Bitget has unveiled its Cross-Asset Unified Account (UTA), a new trading framework that combines cryptocurrencies and tokenized US stocks within a single margin system.
The company says the product is the first of its kind to allow eligible tokenized equities to function alongside digital assets as collateral, extending unified margin beyond crypto markets.
The launch reflects a broader shift in tokenization, where digital representations of traditional assets are expected to serve not only as investment products but also as capital that can be deployed across multiple financial activities.
Under the new account structure, users can manage more than 370 eligible assets, including 100 tokenized US equities, from a single margin pool.
New stage in unified trading
According to Bitget, the Cross-Asset Unified Account represents the next evolution of exchange account architecture.
The first generation of trading accounts separated collateral across individual assets and positions, forcing traders to allocate capital between multiple accounts. Unified margin systems later combined cryptocurrencies into a shared collateral pool, improving capital efficiency for crypto traders.
The latest version extends that concept to tokenized real-world assets by allowing eligible stock tokens to be treated in the same way as cryptocurrencies within a unified capital framework.
"Bringing stocks onchain is the first step but the real breakthrough comes when those assets can work with the same flexibility as crypto," said Gracy Chen, CEO of Bitget. "Capital efficiency is one of the principles behind UEX, and the Cross-Asset UTA puts that idea into practice. A stock position should be able to hold value, support another trade or unlock liquidity instead of sitting in isolation."
Under the new system, eligible rTokens can perform several functions simultaneously.

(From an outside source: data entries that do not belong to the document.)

Relaxed structures: Ca2LaCu

In Ca2LaCu, every Ca atom was replaced by Sc, Sr or Y. Each began in the structure of Ca2LaCu, and the atoms and the lattice relaxed within its symmetry.

Ca2LaCu (P4mm), relaxed in LDA (VASP):
{"group": "P4mm", "cell": {"a": 3.548, "c": 9.158}, "sites": [["Ca", "1a", 0, 0, 0.9992], ["Ca", "1b", 0.5, 0.5, 0.3177], ["Cu", "1b", 0.5, 0.5, 0.8165], ["La", "1a", 0, 0, 0.6352]]}

Ca2LaCu (P4mm), relaxed in r2SCAN+SOC (our DFT code):
{"group": "P4mm", "cell": {"a": 3.662, "c": 9.673}, "sites": [["Ca", "1a", 0, 0, 0.9971], ["Ca", "1b", 0.5, 0.5, 0.3175], ["Cu", "1b", 0.5, 0.5, 0.8122], ["La", "1a", 0, 0, 0.6418]]}

Ca2LaCu (P4mm), relaxed in mBEEF (VASP):
{"group": "P4mm", "cell": {"a": 3.682, "c": 9.744}, "sites": [["Ca", "1a", 0, 0, 0.9982], ["Ca", "1b", 0.5, 0.5, 0.3206], ["Cu", "1b", 0.5, 0.5, 0.8056], ["La", "1a", 0, 0, 0.6441]]}

Sc2LaCu (P4mm), spin-polarized, relaxed in PBEsol (our DFT code) (doubtful: two programs disagree under PBEsol):
{"group": "P4mm", "cell": {"a": 3.381, "c": 8.091}, "sites": [["Cu", "1b", 0.5, 0.5, 0.8623], ["La", "1a", 0, 0, 0.6041], ["Sc", "1a", 0, 0, 0.0215], ["Sc", "1b", 0.5, 0.5, 0.2807]]}

Sc2LaCu (P4mm), spin-polarized, relaxed in LDA (VASP) (doubtful):
{"group": "P4mm", "cell": {"a": 3.331, "c": 7.989}, "sites": [["Cu", "1b", 0.5, 0.5, 0.8617], ["La", "1a", 0, 0, 0.6017], ["Sc", "1a", 0, 0, 0.0203], ["Sc", "1b", 0.5, 0.5, 0.2849]]}

Sc2LaCu (P4mm), spin-polarized, relaxed in HSE06 (our DFT code):
{"group": "P4mm", "cell": {"a": 3.417, "c": 8.453}, "sites": [["Cu", "1b", 0.5, 0.5, 0.8638], ["La", "1a", 0, 0, 0.6052], ["Sc", "1a", 0, 0, 0.0236], ["Sc", "1b", 0.5, 0.5, 0.2759]]}

Sr2LaCu (P4mm), relaxed in PBEsol (our DFT code):
{"group": "P4mm", "cell": {"a": 3.752, "c": 9.934}, "sites": [["Cu", "1b", 0.5, 0.5, 0.7942], ["La", "1a", 0, 0, 0.6466], ["Sr", "1a", 0, 0, 0.9932], ["Sr", "1b", 0.5, 0.5, 0.3346]]}

Sr2LaCu (P4mm), relaxed in LDA (VASP):
{"group": "P4mm", "cell": {"a": 3.691, "c": 9.705}, "sites": [["Cu", "1b", 0.5, 0.5, 0.7964], ["La", "1a", 0, 0, 0.645], ["Sr", "1a", 0, 0, 0.9935], ["Sr", "1b", 0.5, 0.5, 0.3337]]}

Sr2LaCu (P4mm), relaxed in r2SCAN+SOC (our DFT code):
{"group": "P4mm", "cell": {"a": 3.812, "c": 10.304}, "sites": [["Cu", "1b", 0.5, 0.5, 0.7936], ["La", "1a", 0, 0, 0.6508], ["Sr", "1a", 0, 0, 0.9908], ["Sr", "1b", 0.5, 0.5, 0.3334]]}

Sr2LaCu (P4mm), relaxed in mBEEF (VASP):
{"group": "P4mm", "cell": {"a": 3.815, "c": 10.402}, "sites": [["Cu", "1b", 0.5, 0.5, 0.7878], ["La", "1a", 0, 0, 0.6521], ["Sr", "1a", 0, 0, 0.9916], ["Sr", "1b", 0.5, 0.5, 0.3371]]}

Sr2LaCu (P4mm), relaxed in HSE06 (our DFT code):
{"group": "P4mm", "cell": {"a": 3.863, "c": 10.351}, "sites": [["Cu", "1b", 0.5, 0.5, 0.7921], ["La", "1a", 0, 0, 0.6471], ["Sr", "1a", 0, 0, 0.9936], ["Sr", "1b", 0.5, 0.5, 0.3358]]}

Y2LaCu (P4mm), relaxed in PBEsol (our DFT code):
{"group": "P4mm", "cell": {"a": 3.532, "c": 8.638}, "sites": [["Cu", "1b", 0.5, 0.5, 0.8363], ["La", "1a", 0, 0, 0.6154], ["Y", "1a", 0, 0, 0.0116], ["Y", "1b", 0.5, 0.5, 0.3052]]}

Y2LaCu (P4mm), relaxed in LDA (VASP):
{"group": "P4mm", "cell": {"a": 3.489, "c": 8.474}, "sites": [["Cu", "1b", 0.5, 0.5, 0.8369], ["La", "1a", 0, 0, 0.6132], ["Y", "1a", 0, 0, 0.0134], ["Y", "1b", 0.5, 0.5, 0.3051]]}

Y2LaCu (P4mm), relaxed in HSE06 (our DFT code):
{"group": "P4mm", "cell": {"a": 3.591, "c": 9.099}, "sites": [["Cu", "1b", 0.5, 0.5, 0.8391], ["La", "1a", 0, 0, 0.6175], ["Y", "1a", 0, 0, 0.008], ["Y", "1b", 0.5, 0.5, 0.304]]}

Sr2LaCu (P4mm), held on the lattice of Ca2LaCu, relaxed in r2SCAN (our DFT code):
{"group": "P4mm", "cell": {"a": 3.654, "c": 9.715}, "sites": [["Cu", "1b", 0.5, 0.5, 0.7998], ["La", "1a", 0, 0, 0.6447], ["Sr", "1a", 0, 0, 0.995], ["Sr", "1b", 0.5, 0.5, 0.3292]]}

Sr2LaCu (P4mm), held on the lattice of Ca2LaCu, relaxed in PBEsol (our DFT code):
{"group": "P4mm", "cell": {"a": 3.598, "c": 9.423}, "sites": [["Cu", "1b", 0.5, 0.5, 0.8012], ["La", "1a", 0, 0, 0.6392], ["Sr", "1a", 0, 0, 0.9978], ["Sr", "1b", 0.5, 0.5, 0.3305]]}

Sr2LaCu (P4mm), held on the lattice of Ca2LaCu, relaxed in LDA (VASP):
{"group": "P4mm", "cell": {"a": 3.548, "c": 9.16}, "sites": [["Cu", "1b", 0.5, 0.5, 0.8021], ["La", "1a", 0, 0, 0.6365], ["Sr", "1a", 0, 0, 0.9993], ["Sr", "1b", 0.5, 0.5, 0.3307]]}

Sr2LaCu (P4mm), held on the lattice of Ca2LaCu, relaxed in HSE06 (our DFT code):
{"group": "P4mm", "cell": {"a": 3.702, "c": 9.767}, "sites": [["Cu", "1b", 0.5, 0.5, 0.8], ["La", "1a", 0, 0, 0.6416], ["Sr", "1a", 0, 0, 0.9977], ["Sr", "1b", 0.5, 0.5, 0.3294]]}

Users can maintain exposure to the underlying US stock while also using the same asset as collateral for futures and margin trading or pledging it to borrow stablecoins.
Where applicable, holders also remain eligible for cash dividend distributions linked to the underlying equities, allowing tokenized stocks to contribute to multiple portfolio strategies without requiring investors to sell their positions.
The initial rollout supports 100 tokenized US equities covering many of the largest publicly traded companies, including Apple, Amazon, Meta, Tesla, Alphabet, NVIDIA, Microsoft, JPMorgan, Walmart, Visa, MicroStrategy and exchange-traded funds such as QQQ and SPY.
Eligible collateral receives discount rates of up to 95%, depending on the specific asset and position size, while borrowing costs continue to adjust according to market supply and demand.
Building on tokenized equity growth
The launch follows the rapid expansion of Bitget's tokenized equity ecosystem after the introduction of Reality, the licensed real-world asset platform behind its rToken products.
According to the company, Reality's tokenized assets surpassed $100 million in assets under management within their first month while generating more than $671 million in cumulative trading volume.
By integrating tokenized equities into its unified margin system, Bitget aims to expand their role beyond simple market exposure, allowing users to deploy the same assets across trading, borrowing and portfolio management activities within a single account.
The company said it plans to add more eligible assets to the Cross-Asset Unified Account over time as it continues developing its Universal Exchange model, which combines cryptocurrencies, tokenized real-world assets and traditional financial products within a single trading ecosystem.